Carvallo's framing of where effort is going: "En vías de mayor jerarquía se ha trabajado en la optimización semafórica" — they're prioritizing signal optimization on the city's main arteries over building new lights everywhere.
The Pressure Points
From the reporting, the trouble spots clustering right now are:
- Cazhapata (northeast of El Centro) — residents are asking for a traffic light on a main road where there isn't one.
- Ramona Cordero (around the Miguel Cordero Crespo corridor) — requests for signal timing calibration.
- El Valle access near the Garaicoa school — locals want an existing signal removed because it's creating more congestion than it solves.
- Cochapamba — longtime resident Mayra Pizarro is among those citing slow response to mobility complaints in the sector.
- Parque Industrial (around Octavio Chacón) — Carlos Torres, who works in the industrial park, flagged chronic congestion during shift changes.
- Monay-Baguanchi route — another chronic bottleneck for commuters heading east.
The specific tools DGM is deploying or considering: signal timing calibration, triangular signalization for traffic control, and — in at least one case (Garaicoa) — removing a signal rather than adding one.
What's Driving This
Cuenca has grown. El Centro is protected, heritage-constrained, and unable to widen. So the city spreads outward — into El Valle, Turi, Cochapamba, Misicata, the corridors toward Baguanchi and Monay — while the road grid trying to serve that growth is still mostly the same grid from 15 years ago. Vehicle counts keep climbing. Commute times keep stretching.

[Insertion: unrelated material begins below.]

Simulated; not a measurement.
{"formula": "Fr2PtSe2", "space_group": "Immm", "property": "effective masses", "method": {"name": "r²SCAN+rVV10 without spin–orbit coupling or phonons, as the bare bands' conductivity masses, averaged over each edge's carriers at 300 K", "program": "The DFT code and BoltzTraP2 26.3.1", "known_error": "In our tests against HSE06 with spin–orbit coupling, r²SCAN's mean masses were 8% off for the electrons of 12 semiconductors and 13% off for the holes of nine, which were mostly too light."}, "notes": ["A carrier's mass is the harmonic mean over directions.", "The distance to the next band is the least at one k-point, among the states within 0.1 eV of the edge.", "Coordinates of k are in the reciprocal axes of the conventional cell.", "The remaining notes are on the crystal's structure and ground state.", "Nearly all the compounds of Fr from which the hull is built are copies of like elements' compounds, so a missing competing phase is likelier than usual.", "The gap in r²SCAN+rVV10 is typically 20 to 30% too narrow, by our tests."], "values": {"electron_mass_mₑ": 0.95, "electron_masses_by_direction_mₑ": {"along a": 0.6, "along b": 0.93, "along c": 2.3}, "electron_density_of_states_mass_mₑ": 2.6, "effective_density_of_conduction_states_at_300_K_per_cm3": 1.1e+20, "conduction_bottom_at": "near k = (0.27, 0.49, 0.01)", "distance_to_the_next_conduction_band_eV": 1.55, "hole_mass_mₑ": 0.9, "hole_masses_by_direction_mₑ": {"along b": 0.72, "along a": 0.9, "along c": 1.2}, "hole_density_of_states_mass_mₑ": 0.88, "effective_density_of_valence_states_at_300_K_per_cm3": 2.1e+19, "valence_top_at": "Γ", "distance_to_the_next_valence_band_eV": 0.85}, "structure": {"cell": {"a": 3.856, "b": 7.837, "c": 10.865}, "sites": [["Fr", "4i", 0, 0, 0.3047], ["Pt", "2b", 0, 0.5, 0.5], ["Se", "4g", 0, 0.2041, 0]], "relaxed_in": "r²SCAN+rVV10", "starting_structure": "a guess, made by putting other elements into another crystal's structure, with its cell estimated from like compounds, by learned potentials and a fit to DFT's volumes"}, "ground_state": {"method": "r²SCAN+rVV10", "program": "dft", "energy_above_hull_meV_per_atom": 0, "magnetic_order": "none"}, "run_times": {"this_property": ["r²SCAN+rVV10 single point with band energies, 3 runs (5 atoms, 72 k-points): from 25 s (bands at 1 k-point) to 45 s (bands at 112 k-points) on 4 vCPUs (Intel Xeon), summing to 98 s.", "r²SCAN+rVV10 single point with band energies, 4 runs (5 atoms, 72 k-points): from 15 s (bands at 284 k-points) to 25 s (bands at 320 k-points) on 16 vCPUs, summing to 81 s.", "BoltzTraP2, band interpolation and Boltzmann transport (5 atoms, 2 bands, 679 irreducible k-points): 21 s on 4 vCPUs (AMD EPYC).", "Together these used 30 vCPU-minutes."]}}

Expats who arrived even three or four years ago will notice it: the ride from Ricaurte into El Centro at 5pm, the Autopista crawl approaching the airport at 7:30am, the Monay access during school drop-off. None of it used to be this bad.
What This Means for You
- Plan 15-20 extra minutes into any 7:30–9am or 5–7pm cross-town trip. The days when Cuenca was a "no rush hour" city are genuinely over for much of the metro.
- Apps matter here now. Google Maps in Cuenca has gotten reliable for traffic. Use it.

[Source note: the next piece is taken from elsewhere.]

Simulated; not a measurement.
{"formula": "CdSb", "space_group": "Pbca", "property": "relaxed structure and ground state", "method": {"name": "LAK", "program": "VASP 6.6.1", "in_general": "The crystal is relaxed with density functional theory in VASP, a plane-wave PAW code, using LAK, a meta-GGA functional, with spin. DFT starts from a learned potential's guess (PET-MAD or PET-OMat) where that lies near the starting structure, and from the starting structure too where the guess goes far. A few collinear magnetic orders are tried wherever a moment survives, and the relaxation keeps the starting symmetry unless such an order lowers it. All this is at 0 K, for perfectly ordered crystals, without zero-point energy, spin–orbit coupling, a Hubbard U or long-range dispersion forces. VASP gives the energies, forces and stresses, and our own optimiser moves the atoms and the cell, with the stress corrected for the finite cutoff."}, "values": {"volume_Å3_per_atom": 32.06, "density_g_per_cm3": 6.06, "formation_energy_eV_per_atom": -0.151, "band_gap_eV": 0.37, "least_direct_gap_eV": 0.54, "magnetic_order": "none"}, "structure": {"cell": {"a": 6.783, "b": 8.516, "c": 8.88}, "sites": [["Cd", "8c", 0.0473, 0.1214, 0.1342], ["Sb", "8c", 0.1369, 0.5726, 0.899]], "relaxed_in": "LAK", "starting_structure": "a measured one from the Crystallography Open Database", "before_relaxation": {"space_group": "Pbca", "cell": {"a": 6.471, "b": 8.253, "c": 8.526}, "sites": [["Cd", "8c", 0.044, 0.119, 0.128], ["Sb", "8c", 0.136, 0.572, 0.892]]}}, "measured": ["Measured at an unlisted temperature: a = 6.471 Å, b = 8.253 Å and c = 8.526 Å (Wyckoff, Crystal Structures, volume 1, 1963; COD 9008881). The relaxed volume is 12.7% larger. In the measured cell, the relaxed fractional coordinates put every atom within 0.06 Å of its measured place."], "notes_on_the_results": {"notes": ["Relaxed CdSb: space group Pbca, 16 atoms in the primitive cell, 32.06 Å³ per atom, 6.06 g/cm³", "Neighbours: Cd has 4 Sb at 2.91 to 3.25 Å and 1 Cd at 3.22 Å. Sb has 1 Sb at 2.86 Å and 4 Cd at 2.91 to 3.25 Å.", "Formation energy: −0.151 eV per atom, from hcp Cd (space group P6_3/mmc) and rhombohedral Sb (space group R-3m).", "Magnetism: no moments survive from a start with parallel spins.", "Band gap (LAK): 0.37 eV, indirect, from a point near k = (0.4, 0, 0) to a point near k = (0, 0, 0.35). The least direct gap is 0.54 eV, at a point near k = (0.46, 0, 0). Here k is in the reciprocal axes of the conventional cell."]}, "run_times": {"this_calculation": ["VASP, LAK single point (16 atoms, 3×3×3 k-mesh, spin-polarised, light settings): 12 min on 4 vCPUs (AMD EPYC).", "VASP, LAK single point, 2 runs (16 atoms): 5.3 min (54 k-points) and 7.3 min (64 k-points) on 16 vCPUs (Intel Xeon).", "The learned potential PET-OMat, finite-difference Hessian to precondition DFT's relaxation (16 atoms): 15 s on 4 vCPUs (AMD EPYC).", "VASP, LAK relaxation (16 atoms, 24 k-points, 8 steps): 27 min on 16 vCPUs (AMD EPYC).", "VASP, LAK single point with band energies (16 atoms, 54 k-points, bands at 168 k-points): 49 min on 16 vCPUs (AMD EPYC).", "Together these used 24 vCPU-hours."]}}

- If your neighborhood has an unsafe or congested intersection, DGM does accept formal complaints. The technical review process is real, but so is the 70% rejection rate — expect to document the problem well. "Oficios ingresados" (formal letters) go further than social-media complaints.

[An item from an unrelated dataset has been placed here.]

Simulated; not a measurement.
{"formula": "SrCrF6", "space_group": "C2/m", "property": "band gap", "method": {"name": "HSE06, without phonons or spin–orbit coupling", "program": "dft", "known_error": "In our tests on 44 magnetic insulators of 3d metals, HSE06 missed the measured gap, mostly an edge of absorption, by 0.7 eV on average, and was usually too wide."}, "notes": ["Excitations within a partly filled d shell can absorb light far below this gap.", "Coordinates of k are in the reciprocal axes of the conventional cell.", "The remaining notes are on the crystal's structure and ground state.", "r²SCAN+U can choose the wrong magnetic order, or give one to a crystal that really has none.", "With a U, an order of the d orbitals can distort a crystal far more than it really does."], "caution": "The crystal's structure or ground state is in some doubt; see the notes after the results.", "structure": {"cell": {"a": 6.209, "b": 7.191, "c": 4.6, "beta": 103.1}, "sites": [["Sr", "2a", 0, 0, 0], ["Cr", "2d", 0, 0.5, 0.5], ["F", "4i", 0.219, 0, 0.5764], ["F", "8j", 0.1013, 0.3251, 0.7798]], "relaxed_in": "r²SCAN+U (U = 1 eV on Cr)", "starting_structure": "a measured one from the Crystallography Open Database"}, "values": {"band_gap_eV": 2.99, "gap_type": "direct", "valence_top_at": "zone-boundary point k = (0, 1, 0)", "conduction_bottom_at": "zone-boundary point k = (0, 1, 0)", "least_direct_gap_eV": 2.99, "sizes_of_the_largest_moments_within_atomic_spheres_μB": {"Cr": 1.63}}, "ground_state": {"method": "r²SCAN+U", "program": "dft", "energy_above_hull_meV_per_atom": 0, "band_gap_eV": 0.99, "magnetic_order": "ferromagnetic", "kind_of_order_is_decided_in_this_method": false}, "notes_on_the_results": {"notes": ["Both edges belong to the majority spin.", "The remaining notes are on the crystal's structure and ground state.", "The crystal's relaxation began in space group R-3m with 8 atoms in the primitive cell, and didn't keep that symmetry.", "The magnetic order is undecided, since the lowest states are too close to rank with confidence.", "The gap depends on the order: in r²SCAN+U and on the same k-points, another state, with opposed spins and no net moment, has a gap that is 0.14 eV wider."]}, "run_times": {"this_property": ["HSE06 single point with band energies (8 atoms, 75 k-points, bands at 3 k-points, spin-polarised): 57 s on 16 vCPUs (Intel Xeon)."]}}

- Cabify and InDriver let you lock in a flat fare regardless of how long the ride takes in traffic, which can be worth the slight premium on bad days.
- Tranvía, for what it's worth, bypasses all of this along its corridor — and continues to be the fastest way to cross the city during rush hours.
The bigger structural fix isn't more signals. It's transit, density, and better last-mile connections from outlying parishes. None of that arrives fast.